ValueError Traceback (most recent call last)
in
117 steps_per_epoch=steps_per_epoch,
118 regression_metric=regression_metric,
--> 119 work_with_residual_channel=work_with_residual_channel)

~/SynthSR/SynthSR/training.py in training(labels_dir, model_dir, prior_means, prior_stds, path_generation_labels, segmentation_label_list, segmentation_label_equivalency, segmentation_model_file, fs_header_segnet, relative_weight_segmentation, prior_distributions, images_dir, path_generation_classes, FS_sort, batchsize, input_channels, output_channel, target_res, output_shape, flipping, padding_margin, scaling_bounds, rotation_bounds, shearing_bounds, translation_bounds, nonlin_std, simulate_registration_error, data_res, thickness, randomise_res, downsample, blur_range, build_reliability_maps, bias_field_std, bias_shape_factor, n_levels, nb_conv_per_level, conv_size, unet_feat_count, feat_multiplier, dropout, activation, lr, lr_decay, epochs, steps_per_epoch, regression_metric, work_with_residual_channel, loss_cropping, checkpoint, model_file_has_different_lhood_layer)
339 batch_norm=-1,
340 activation=activation,
--> 341 input_model=labels_to_image_model)
342 print("PASA UNET")
343
~/SynthSR/ext/neuron/models.py in unet(nb_features, input_shape, nb_levels, conv_size, nb_labels, name, prefix, feat_mult, pool_size, use_logp, padding, dilation_rate_mult, activation, skip_n_concatenations, use_residuals, final_pred_activation, nb_conv_per_level, add_prior_layer, add_prior_layer_reg, layer_nb_feats, conv_dropout, batch_norm, input_model)
182 conv_dropout=conv_dropout,
183 batch_norm=batch_norm,
--> 184 input_model=input_model)
185
186 print("PASA ENCODER")

~/SynthSR/ext/neuron/models.py in conv_enc(nb_features, input_shape, nb_levels, conv_size, name, prefix, feat_mult, pool_size, dilation_rate_mult, padding, activation, layer_nb_feats, use_residuals, nb_conv_per_level, conv_dropout, batch_norm, input_model)
420 print("A VER: ",convL(nb_lvl_feats, conv_size, **conv_kwargs, name=name).dict)
421 print("LAST TENSOR: ",last_tensor)
--> 422 print("prueba 2: ",convL(nb_lvl_feats, conv_size, **conv_kwargs, name=name)(last_tensor))
423
424 last_tensor = convL(nb_lvl_feats, conv_size, **conv_kwargs, name=name)(last_tensor)

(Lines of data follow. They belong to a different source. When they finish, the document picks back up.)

Surrogate-model predictions for known or invented materials (not first-principles results)

With ML-DFT (r2SCAN), we obtain for MgCu8Si2 (C2/m, #12) an interband contribution to ε_2 at 0.5 eV of 82.
With ML-hybrid DFT (HSE06), we obtain for (C6F8O4)I2 (C2/m, #12) a predicted SOC-corrected minimum direct gap of 3.33 eV.
With ML-r2SCAN+rVV10, we obtain for La3AlTe6 (Cmc21) an elastic constant C11 of 73 GPa.
With ML-DFT (r2SCAN), we obtain for HfAs2O7 (Pnnm) an energy distance from the lowest conduction band to the next of 0.45 eV.
With ML-r2SCAN+U shifted to the HSE06 gap, we obtain for Ba2CoNpO6 (Fm-3m, #225) a RI at 589 nm of 2.27.
Calculations on BiGa2RuO8 (Cmmm, #65) with ML-DFT (r2SCAN) yield a net spin moment of 0.000 μB per atom.
With ML-DFT (r2SCAN), we obtain for YHf2Fe9 (R-3m, #166) a figure of merit ρλ along the optimal transport axis of 18.2 ×10⁻¹⁶ Ω m².
Calculations on Y3Mg3PdSi2 (P-62m, #189) with ML-DFT (r2SCAN) yield a spectral width of the hyperbolic regime of 0.000 eV.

Surrogate-model predictions.

When Cu2CdSnTe3Se (P-4m2) is calculated with ML-r2SCAN+rVV10, the largest frequency gap in the phonon band structure is 7 cm-1.
When SrCr2O4 (Pnma) is calculated with ML-r²SCAN, the largest frequency gap in the phonon band structure is 15 cm-1.
When MnCo4SiB2 (P3m1) is calculated with ML-r²SCAN, the largest frequency gap in the phonon band structure is 67 cm-1.
We ran ML-r²SCAN on ordered Sr0.25Ca1.75NiO3 (P21) and found that its largest frequency gap in the phonon band structure is 5 cm-1.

compound  symmetry  method  remark  result
rhombohedral GeBO3F  R3  ML-r2SCAN  -  electronic permittivity 2.31
non-crystalline Zn0.7Si0.3O0.61N0.46  -  ML-r2SCAN+rVV10  a learned potential made the glass  formation energy -1.41 eV/atom
Sr2PdGa2  C2/c  ML-r2SCAN  -  estimated band gap 0.00 eV
film of PtY on HfSiO4  -  ML-r2SCAN  a learned potential made the glass; this method failed a lab check  effective work function 3.79 eV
sodium sulfide (110)/thallium hexachloroplatinate (111) junction
functional: ML-r2SCAN+rVV10
minimum atom–atom distance between film and substrate: 2.7 Å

Estimates, from a fitted model

For each compound: ML-estimated enthalpy of formation [eV/atom]; ML-estimated Debye temperature [K]; ML-estimated melting point [K]
PdCr2O4 = -1.89 473 2000
V2P5 = -0.54 585 1500
Ba3B2 = -0.22 142 1200
Al2.6Fe0.4O4 = -3.24 839 2000
Cd3Te2O9 = -1.32 379 1400
CePt2 = -1.05 223 2100
KMg13BPt = -0.13 338 910
Fe3As = -0.13 320 1200
LiCd = -0.28 226 790
Nd0.95La0.05O = -3.03 354 2600
CsAlH4 (I41/a, No. 88) = -0.31 189 530
Sr3Co = 0.05 145 840
LiHCl2 = -1.39 277 370
Ca10P3WN5 = -1.09 395 1700
RbNa2CdCl5 = -1.91 194 790
Be3CuS3SeO15 = -1.81 427 960
AgZnBrO = -0.99 162 990
Eu9Ag5O14 = -2.52 294 1800
DyBiI3Cl3 = -1.33 125 800
K1.14Mg1.83Sc4.69Y0.05Ge1.23O12 = -3.31 583 2000
ZrSi2Bi3S8Cl5 = -0.98 195 890
Sc2SeF12 = -2.96 271 530
ErFe3B7O15 = -2.58 698 1500
Rb9TlTe5 = -1.09 118 990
compound, symmetry, system, functional, remark, result
Ga2TeS2, Cc, "vanadium replacing gallium, in the growth limit that most favours this defect", ML-r2SCAN+rVV10 with HSE06 band edges, further charges may be stable, defect formation energy of the 0 charge state for EF at the valence band edge 1.0 eV
Ca2Al2O5, P-3m1, -, ML-DFT-r2SCAN, -, transverse sound velocity 4.4 km s⁻¹
Cu5Ir6Sb, P2/m, -, ML-DFT-r2SCAN, -, "abs. cross section per particle volume (small sphere in water, 700–1350 nm) 3.6 μm²/μm³"
CsPt2S3, R-3m, calculated at 300 K, ML-DFT-r2SCAN, -, "κL,c 0.6 W/(m·K)"
BaRh2GeGa, I4mm, -, ML-DFT-r2SCAN, -, T_lum (film thickness 10 nm) 31 %
Pd2Pt4Bi, C2/m, -, ML-DFT-r2SCAN, -, mean imaginary dielectric constant ε₂ due to interband transitions at wavelengths of 800 to 2500 nm 69
LaCu2Ag5Pd5, R3m, -, ML-DFT-r2SCAN, -, density of states at the Fermi energy including spin-orbit interaction 0.28 per eV per atom
CaAuVO5, Pbca, (101) surface, ML-DFT-r2SCAN, -, offset of occupied surface levels above the VB edge 0.7 eV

/mnt/workspace/bllancao/miniconda3/envs/py36/lib/python3.6/site-packages/keras/backend/tensorflow_backend.py in symbolic_fn_wrapper(*args, **kwargs)
73 if _SYMBOLIC_SCOPE.value:
74 with get_graph().as_default():
---> 75 return func(*args, **kwargs)
76 else:
77 return func(*args, **kwargs)

/mnt/workspace/bllancao/miniconda3/envs/py36/lib/python3.6/site-packages/keras/engine/base_layer.py in call(self, inputs, **kwargs)
461 'You can build it manually via: '
462 'layer.build(batch_input_shape)')
--> 463 self.build(unpack_singleton(input_shapes))
464 self.built = True
465
/mnt/workspace/bllancao/miniconda3/envs/py36/lib/python3.6/site-packages/keras/layers/convolutional.py in build(self, input_shape)
130 channel_axis = -1
131 if input_shape[channel_axis] is None:
--> 132 raise ValueError('The channel dimension of the inputs '
133 'should be defined. Found None.')
134 input_dim = input_shape[channel_axis]

ValueError: The channel dimension of the inputs should be defined. Found None.

Upon investigating the code, I discovered that the vector "last_tensor" has the following dimensions for the example script: "last_tensor: Tensor("image_out/Identity:0", shape=(1, 128, 128, 128, 4), dtype=float32)." It seems that there might be a compatibility issue with libraries or something similar. I have attempted to resolve this by using Python versions 3.6.2, 3.6.5, and 3.7, but the error persists.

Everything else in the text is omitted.